The language of Article II is that one must be a natural-born citizen. The original Constitution did not define citizenship, but the 14th Amendment does—and it provides that “all persons born…in the United States, and subject to the jurisdiction thereof, are citizens.” Those who claim that birth alone is sufficient overlook the second phrase. The person must also be “subject to the jurisdiction” of the United States, and that meant subject to the complete jurisdiction, not merely a partial jurisdiction such as that which applies to anyone temporarily sojourning in the United States (whether lawfully or unlawfully). Such was the view of those who authored the 14th Amendment’s Citizenship Clause; of the Supreme Court of the United States in the 1872 Slaughter-House Cases and the 1884 case of Elk v. Wilkins; of Thomas Cooley, the leading constitutional treatise writer of the day; and of the State Department, which, in the 1880s, issued directives to U.S. embassies to that effect.
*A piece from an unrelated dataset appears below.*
23.424], [0.939, 6.971, 23.686], [0.952, 0.258, 23.636], [0.94, 3.601, 23.682], [3.204, 6.988, 24.115], [3.209, 0.238, 24.094], [3.2, 3.606, 24.095], [1.435, 8.607, 25.109], [1.467, 1.905, 24.99], [1.471, 5.291, 24.994], [3.73, 8.596, 25.517], [3.748, 1.916, 25.376], [3.747, 5.297, 25.388], [5.619, 6.988, 25.704], [5.637, 0.239, 25.618], [5.584, 3.596, 25.652]]}, "structure_relaxed_in_r2scan": {"lattice_angstrom": [[6.212, 0.0, 0.0], [0.0, 9.947, 0.0], [-2.574, 3.311, 42.051]], "species": ["V", "V", "V", "Si", "Si", "Si", "Co", "Co", "Co", "Co", "Si", "Co", "Co", "Co", "Si", "V", "V", "Si", "N", "N", "Al", "N", "Al", "N", "Al", "Al", "Al", "Al", "N", "Al", "N", "N", "Al", "N", "N", "N", "Al", "N", "N", "Al", "Al", "Al", "N", "N", "Al", "N", "Al", "N", "Al", "Al", "Al", "N", "Al", "N", "Al", "N", "Al", "N", "Al", "N", "Al", "N", "Al", "N", "Al", "N", "Al", "N", "Al", "N", "Al", "N", "Al", "N", "Al", "N", "Al", "N", "Al", "N", "Al", "N", "Al", "N", "Al", "N", "Al", "N", "Al", "N", "Al", "N", "Al", "N", "Al", "N", "Al", "N", "Al", "N", "Al", "N", "Al", "N", "Al", "N", "Al", "N", "Al", "N", "Al", "N", "Al", "N", "Al", "N", "Al", "N", "Al", "N", "Al", "N", "Al", "N", "Al", "N", "Al", "N", "Al", "N", "Al", "Al", "N", "Al", "Al", "N", "N", "N", "N", "N", "Al", "Al", "Al", "Al", "N", "N", "Al", "Al", "N", "N", "N", "Al", "N", "Al", "N", "N", "Al", "Al", "N", "Al", "Al", "N", "Si", "Si", "V", "V", "V", "Co", "Si", "Si", "Co", "Co", "Co", "Co", "Co", "Si", "Si", "Si", "V", "V", "V", "V", "V", "V", "Si", "Si", "Si", "Co", "Co", "Co", "Co", "Co", "Co", "Si", "Si", "Si", "V", "V", "V", "V", "V", "V", "Si", "Si", "Si", "Co", "Co", "Co", "Co", "Co", "Co", "Si", "Si", "Si", "V", "V", "V", "V", "V", "V", "Si", "Si", "Si", "Co", "Co", "Co", "Co", "Co", "Co", "Si", "Si", "Si", "V", "V", "V"], "cartesian_positions_angstrom": [[5.063, 0.298, -15.227], [5.127, 3.597, -15.12], [5.133, 6.988, -15.06], [3.184, 8.514, -14.951], [3.209, 2.018, -14.93], [3.229, 5.297, -14.68], [0.95, 2.052, -14.55], [0.922, 8.346, -14.538], [0.976, 5.414, -14.429], [2.84, 0.287, -13.669], [0.593, 0.243, -13.439], [2.778, 3.537, -13.346], [5.041, 5.408, -13.284], [2.773, 7.04, -13.211], [0.391, 3.569, -13.073], [4.723, 8.554, -13.005], [4.818, 1.628, -13.087], [0.428, 7.008, -12.851], [3.11, 3.143, -11.291], [3.194, 8.046, -11.321], [3.124, 5.041, -11.325], [6.211, 3.131, -11.287], [3.054, 9.98, -11.31], [6.182, 8.03, -11.235], [6.129, 5.065, -11.102], [6.186, 9.966, -11.087], [1.588, 2.514, -10.405], [1.629, 7.482, -10.39], [1.553, 5.593, -10.321], [4.614, 2.572, -10.347], [1.55, 0.613, -10.286], [4.613, 0.66, -10.294], [4.634, 7.434, -10.294], [4.595, 5.579, -10.208], [1.551, 3.09, -8.568], [1.565, 8.067, -8.569], [1.559, 4.99, -8.531], [4.657, 8.085, -8.528], [4.656, 3.093, -8.529], [1.56, 9.968, -8.508], [4.639, 9.985, -8.507], [4.636, 4.98, -8.459], [0.003, 5.58, -7.621], [6.209, 0.603, -7.623], [0.009, 7.48, -7.644], [3.097, 0.611, -7.606], [0.006, 2.502, -7.643], [3.088, 5.584, -7.597], [3.094, 2.506, -7.636], [3.103, 7.481, -7.627], [3.105, 0.016, -5.821], [3.105, 8.066, -5.832], [3.1, 4.987, -5.817], [3.104, 3.09, -5.835], [6.211, 0.015, -5.83], [6.215, 8.063, -5.841], [6.215, 4.989, -5.829], [6.213, 3.089, -5.84], [1.553, 7.475, -4.931], [1.553, 5.576, -4.931], [1.553, 2.501, -4.931], [1.553, 0.602, -4.931], [4.659, 7.475, -4.931], [4.659, 5.576, -4.931], [4.659, 2.501, -4.931], [4.659, 0.602, -4.931], [4.659, 0.014, -3.138], [4.659, 8.062, -3.138], [4.659, 4.988, -3.138], [4.659, 3.089, -3.138], [1.553, 0.014, -3.138], [1.553, 8.062, -3.138], [1.553, 4.988, -3.138], [1.553, 3.089, -3.138], [3.106, 7.475, -2.242], [3.106, 5.576, -2.242], [3.106, 2.501, -2.242], [3.106, 0.602, -2.242], [6.212, 7.475, -2.242], [6.212, 5.576, -2.242], [6.212, 2.501, -2.242], [6.212, 0.602, -2.242], [6.212, 0.014, -0.448], [6.212, 8.062, -0.448], [6.212, 4.988, -0.448], [6.212, 3.089, -0.448], [3.106, 0.014, -0.448], [3.106, 8.062, -0.448], [3.106, 4.988, -0.448], [3.106, 3.089, -0.448], [4.659, 7.475, 0.448], [4.659, 5.576, 0.448], [4.659, 2.501, 0.448], [4.659, 0.602, 0.448], [1.553, 7.475, 0.448], [1.553, 5.576, 0.448], [1.553, 2.501, 0.448], [1.553, 0.602, 0.448], [1.553, 0.014, 2.242], [1.553, 8.062, 2.242], [1.553, 4.988, 2.242], [1.553, 3.089, 2.242], [4.659, 0.014, 2.242], [4.659, 8.062, 2.242], [4.659, 4.988, 2.242], [4.659, 3.089, 2.242], [6.212, 7.475, 3.138], [6.212, 5.576, 3.138], [6.212, 2.501, 3.138], [6.212, 0.602, 3.138], [3.106, 7.475, 3.138], [3.106, 5.576, 3.138], [3.106, 2.501, 3.138], [3.106, 0.602, 3.138], [3.106, 0.014, 4.931], [3.106, 8.062, 4.931], [3.106, 4.988, 4.931], [3.106, 3.089, 4.931], [6.212, 0.014, 4.931], [6.212, 8.062, 4.931], [6.212, 4.988, 4.931], [6.212, 3.089, 4.931], [1.552, 7.469, 5.825], [1.551, 5.571, 5.848], [1.553, 2.506, 5.834], [1.557, 0.607, 5.811], [4.657, 7.469, 5.819], [4.655, 5.571, 5.851], [4.656, 2.506, 5.832], [4.661, 0.608, 5.816], [1.573, 9.962, 7.586], [4.674, 9.963, 7.594], [4.647, 8.058, 7.605], [1.534, 4.983, 7.652], [4.633, 4.987, 7.658], [1.546, 8.056, 7.619], [4.643, 3.096, 7.635], [1.543, 3.092, 7.639], [0.029, 0.616, 8.459], [3.124, 0.618, 8.473], [6.188, 7.46, 8.498], [3.103, 7.448, 8.504], [6.193, 2.514, 8.529], [3.098, 2.52, 8.544], [6.193, 5.569, 8.569], [3.07, 5.558, 8.589], [0.098, 9.934, 10.21], [3.161, 9.916, 10.222], [6.154, 8.066, 10.267], [3.108, 8.042, 10.273], [6.176, 3.116, 10.336], [6.115, 5.012, 10.386], [3.067, 3.128, 10.379], [3.061, 5.021, 10.439], [4.759, 0.619, 10.985], [1.648, 0.53, 11.12], [1.5, 7.625, 11.138], [1.511, 2.391, 11.157], [4.592, 5.619, 11.286], [4.633, 2.534, 11.324], [4.631, 7.508, 11.337], [1.452, 5.655, 11.418], [4.765, 0.273, 12.695], [0.681, 5.248, 13.112], [2.249, 0.386, 13.19], [2.594, 3.581, 13.369], [2.579, 6.826, 13.327], [4.514, 5.259, 13.438], [0.608, 8.341, 13.466], [0.526, 2.228, 13.526], [4.522, 8.348, 13.69], [4.503, 2.146, 13.755], [0.123, 0.282, 14.554], [0.18, 6.631, 14.769], [0.167, 3.929, 14.811], [4.044, 0.282, 15.107], [4.146, 3.777, 15.236], [4.155, 6.759, 15.211], [2.177, 5.264, 15.322], [2.241, 8.506, 15.375], [2.225, 2.041, 15.37], [5.322, 8.555, 16.514], [5.315, 1.975, 16.528], [5.342, 5.276, 16.784], [0.99, 6.914, 16.873], [0.958, 0.292, 16.721], [0.987, 3.626, 16.9], [3.267, 6.889, 17.269], [3.251, 0.295, 17.214], [3.265, 3.651, 17.289], [1.498, 8.622, 18.135], [1.499, 1.908, 18.143], [1.509, 5.279, 18.229], [3.787, 8.588, 18.556], [3.787, 1.948, 18.566], [3.763, 5.272, 18.695], [5.642, 6.916, 18.865], [5.65, 0.296, 18.774], [5.639, 3.623, 18.884], [2.532, 6.956, 20.042], [2.542, 0.29, 20.014], [2.527, 3.587, 20.041], [0.665, 8.597, 20.232], [0.668, 1.934, 20.251], [0.683, 5.276, 20.315], [4.594, 8.594, 20.671], [4.598, 1.94, 20.682], [4.618, 5.275, 20.749], [0.147, 6.959, 21.62], [0.141, 0.283, 21.594], [0.149, 3.592, 21.618], [4.079, 6.951, 22.049], [4.073, 0.289, 22.032], [4.077, 3.597, 22.045], [2.205, 8.586, 22.247], [2.209, 1.943, 22.276], [2.226, 5.28, 22.318], [5.297, 8.599, 23.5], [5.339, 1.932, 23.437], [5.344, 5.283, 23.445], [0.967, 6.971, 23.727], [0.979, 0.266, 23.675], [0.969, 3.602, 23.73], [3.243, 6.974, 24.148], [3.252, 0.246, 24.125], [3.239, 3.608, 24.133], [1.461, 8.614, 25.144], [1.498, 1.906, 25.027], [1.498, 5.293, 25.038], [3.752, 8.594, 25.541], [3.788, 1.918, 25.415], [3.792, 5.294, 25.427], [5.655, 6.997, 25.763], [5.67, 0.221, 25.678], [5.623, 3.599, 25.722]]}}], "notes_on_the_results": {"notes": ["the search could add or remove atoms at the chemical potentials given, as if from a reservoir, and the interface energy includes what that gained; had the two crystals been their only source, with pure elements left over, the same cells would give 3.42 J/m², or less if those elements reacted in turn"]}, "run_times": ["structure search with the learned potential PET-MAD, 2 runs (209 to 235 atoms): 1,447 to 1,573 s each on 16 vCPUs (AMD EPYC).", "r²SCAN relaxation in our DFT code, 2 runs (209 to 235 atoms): 302 to 404 s each on 16 vCPUs (AMD EPYC, Intel Xeon).", "r²SCAN single point in our DFT code (209 atoms): 2,769 s on 16 vCPUs (Intel Xeon).", "r²SCAN single point in our DFT code (235 atoms): 377 s on 16 vCPUs (AMD EPYC)."]}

"height_of_its_Mo_above_the_undisturbed_layer's_highest_heavy_atom_Å": -0.1, "bonded_neighbours_Å": {"Mo73": "O116 2.07, Cl127 2.47, 10 Mo at 2.65 to 3.17", "Mo124": "O126 1.67, O109 2.10, O125 2.12, Cl128 2.31", "Cl127": "Mo73 2.47, Mo72 2.54"}, "bader_charges_e": {"Mo73": 0.47, "Mo124": 1.98, "Cl127": -0.6}, "moments_muB": {"cell": 1.94, "Mo73": 0.0, "Mo124": 1.72, "Cl127": 0.01}, "work_function_eV": 4.61, "dipole_e_Å": 0.18}, {"state": "the products on the surface", "energy_eV": -3.21, "lengths_Å": {"Mo124–Cl127": 4.26, "Cl127–Mo73": 2.62}, "height_of_its_Mo_above_the_undisturbed_layer's_highest_heavy_atom_Å": -0.7, "bonded_neighbours_Å": {"Mo73": "O116 2.09, O125 2.10, Cl127 2.62, Mo51 2.73, Mo55 2.77, Mo78 2.79, Mo69 2.81, Mo56 3.14, Mo50 3.19", "Mo124": "O126 1.67, O109 1.87, O125 2.04, O116 2.49, Cl128 2.32, Mo69 2.72", "Cl127": "Mo78 2.45, Mo77 2.54, Mo73 2.62"}, "bader_charges_e": {"Mo73": 0.65, "Mo124": 2.19, "Cl127": -0.58}, "work_function_eV": 4.5, "dipole_e_Å": 0.28}]}, {"sort": "the reaction of a pose as DFT relaxed it", "equation": "MoO₂Cl₂ → its products* (Mo–O parted)", "outcome": "A pose that the learned potential had reached from the gas, with springs keeping the precursor whole, reacted as DFT relaxed it. No barrier before that pose was searched for.", "doubts": ["Some of these results are doubtful; see the notes after them."], "values": [{"quantity": "reaction energy with all the products on the surface, from the layer and the gas apart", "eV": {"r²SCAN+rVV10": -3.03, "optB88-vdW": -2.63, "rev-vdW-DF2": -2.57}, "agreement": "The slab's 3 methods with dispersion agree on the sign, and span 0.46 eV, or 15% of r²SCAN+rVV10's value."}], "states": [{"state": "the products on the surface", "energy_eV": -3.03, "height_of_its_Mo_above_the_undisturbed_layer's_highest_heavy_atom_Å": -0.7, "bonded_neighbours_Å": {"Mo124": "O126 1.67, O109 2.11, O116 2.21, Cl127 2.36, Cl128 2.44"}, "bader_charges_e": {"Mo124": 1.91}, "work_function_eV": 4.68, "dipole_e_Å": 0.13}], "positions_Å": {"the products on the surface": "Mo68 4.22 11.28 12.76; Mo69 3.87 8.66 12.65; Mo73 1.14 8.14 12.77; Mo87 6.59 9.27 12.66; O109 4.44 7.11 13.97; O116 1.88 6.41 13.86; Mo124 2.86 7.99 15.07; O125 5.05 9.80 13.84; O126 3.24 9.39 15.89; Cl127 3.21 6.23 16.61; Cl128 0.45 8.38 15.24"}, "notes_on_the_results": {"doubts": ["Bonds that the equation doesn't show have changed in the products on the surface (Mo124–O125 parted), and its energy includes that."]}}], "not_searched": ["No further reaction was searched, since in the learned potential the precursor reacts freely with the face itself."], "rates": {"celsius": [250, 400, 550], "gas_pressure_Pa": 10, "log10_collisions_with_a_site_per_second": [4.2, 4.2, 4.1], "the_whole_molecule": {"vibrations": "estimated", "entropy_of_adsorption_J_per_mol_K_at_400_C_and_1_bar": -196, "desorption": {"log10_prefactor_per_second_at_400_C": 18.2, "arrhenius_activation_energy_eV_at_400_C": {"r²SCAN+rVV10": 2.55, "rev-vdW-DF2": 2.14, "optB88-vdW": 2.18}, "log10_rate_constant_per_second": {"r²SCAN+rVV10": [-6.5, -1.0, 2.5], "rev-vdW-DF2": [-2.5, 2.2, 5.1], "optB88-vdW": [-2.9, 1.8, 4.8], "spread": [4.0, 3.2, 2.6]}}, "log10_share_of_sites_taken_if_it_did_not_react":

The Supreme Court’s subsequent decision in Wong Kim Ark is not to the contrary. At issue there was a child born to Chinese immigrants who had become lawful, permanent residents in the United States—”domiciled” was the legally significant word used by the Court. But that was the extent of the Court’s holding (as opposed to broader language that was dicta, and therefore not binding). Indeed, the Supreme Court has never held that anyone born on U.S. soil, no matter the circumstances of the parents, is automatically a U.S. citizen.

Granted, our government’s view of the Constitution’s citizenship mandate has morphed over the decades to what is now an absolute “birth on the soil no matter the circumstances” view—but that morphing does not appear to have begun until the late 1960s, after Kamala Harris’ birth in 1964. The children born on U.S. soil to guest workers from Mexico during the Roaring 1920s were not viewed as citizens, for example, when, in the wake of the Great Depression, their families were repatriated to Mexico. Nor were the children born on U.S. soil to guest workers in the bracero program of the 1950s and early 1960s deemed citizens when that program ended, and their families emigrated back to their home countries.

So before we so cavalierly accept Senator Harris’ eligibility for the office of vice president, we should ask her a few questions about the status of her parents at the time of her birth.